## Task objective
In the data that follows, every line containing the word "potential" should be returned.

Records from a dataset
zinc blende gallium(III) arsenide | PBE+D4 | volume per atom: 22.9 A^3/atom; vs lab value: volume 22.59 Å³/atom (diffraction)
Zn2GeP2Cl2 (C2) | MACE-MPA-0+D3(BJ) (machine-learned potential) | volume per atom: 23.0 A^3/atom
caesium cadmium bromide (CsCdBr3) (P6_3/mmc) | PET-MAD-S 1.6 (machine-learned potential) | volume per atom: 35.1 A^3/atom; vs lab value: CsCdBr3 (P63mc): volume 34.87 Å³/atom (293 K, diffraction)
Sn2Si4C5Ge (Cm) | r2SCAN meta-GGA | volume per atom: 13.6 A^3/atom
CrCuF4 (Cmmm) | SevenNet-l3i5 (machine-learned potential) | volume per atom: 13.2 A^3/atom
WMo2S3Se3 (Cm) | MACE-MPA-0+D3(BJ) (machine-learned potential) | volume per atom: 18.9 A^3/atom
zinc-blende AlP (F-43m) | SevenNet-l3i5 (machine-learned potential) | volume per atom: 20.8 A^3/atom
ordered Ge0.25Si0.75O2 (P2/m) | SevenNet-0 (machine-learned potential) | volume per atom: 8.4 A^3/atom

...

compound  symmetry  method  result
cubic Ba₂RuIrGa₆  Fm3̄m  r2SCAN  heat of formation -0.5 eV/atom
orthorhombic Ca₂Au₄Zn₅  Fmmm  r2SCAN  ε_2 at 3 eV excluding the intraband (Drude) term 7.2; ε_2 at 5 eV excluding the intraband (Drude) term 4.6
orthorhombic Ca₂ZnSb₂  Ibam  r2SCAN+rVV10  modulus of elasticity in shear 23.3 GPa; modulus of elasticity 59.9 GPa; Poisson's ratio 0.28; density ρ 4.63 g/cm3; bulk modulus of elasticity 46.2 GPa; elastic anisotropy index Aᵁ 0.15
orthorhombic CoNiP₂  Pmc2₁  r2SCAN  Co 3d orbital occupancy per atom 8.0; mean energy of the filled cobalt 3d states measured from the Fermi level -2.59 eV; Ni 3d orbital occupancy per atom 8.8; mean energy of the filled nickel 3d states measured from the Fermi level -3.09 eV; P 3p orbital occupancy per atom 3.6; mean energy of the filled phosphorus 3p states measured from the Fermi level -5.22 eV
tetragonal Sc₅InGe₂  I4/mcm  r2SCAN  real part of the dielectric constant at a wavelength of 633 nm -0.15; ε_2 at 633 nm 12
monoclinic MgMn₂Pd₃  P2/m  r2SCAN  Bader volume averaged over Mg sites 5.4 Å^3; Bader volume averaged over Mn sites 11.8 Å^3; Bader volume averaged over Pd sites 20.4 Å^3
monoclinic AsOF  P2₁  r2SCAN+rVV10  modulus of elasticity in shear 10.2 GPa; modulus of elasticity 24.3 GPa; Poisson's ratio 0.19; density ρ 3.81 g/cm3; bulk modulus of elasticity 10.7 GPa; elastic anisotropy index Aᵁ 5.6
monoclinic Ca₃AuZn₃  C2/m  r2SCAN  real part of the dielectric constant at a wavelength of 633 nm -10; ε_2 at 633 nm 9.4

## Result
Zn2GeP2Cl2 (C2) | MACE-MPA-0+D3(BJ) (machine-learned potential) | volume per atom: 23.0 A^3/atom
caesium cadmium bromide (CsCdBr3) (P6_3/mmc) | PET-MAD-S 1.6 (machine-learned potential) | volume per atom: 35.1 A^3/atom; vs lab value: CsCdBr3 (P63mc): volume 34.87 Å³/atom (293 K, diffraction)
CrCuF4 (Cmmm) | SevenNet-l3i5 (machine-learned potential) | volume per atom: 13.2 A^3/atom
WMo2S3Se3 (Cm) | MACE-MPA-0+D3(BJ) (machine-learned potential) | volume per atom: 18.9 A^3/atom
zinc-blende AlP (F-43m) | SevenNet-l3i5 (machine-learned potential) | volume per atom: 20.8 A^3/atom
ordered Ge0.25Si0.75O2 (P2/m) | SevenNet-0 (machine-learned potential) | volume per atom: 8.4 A^3/atom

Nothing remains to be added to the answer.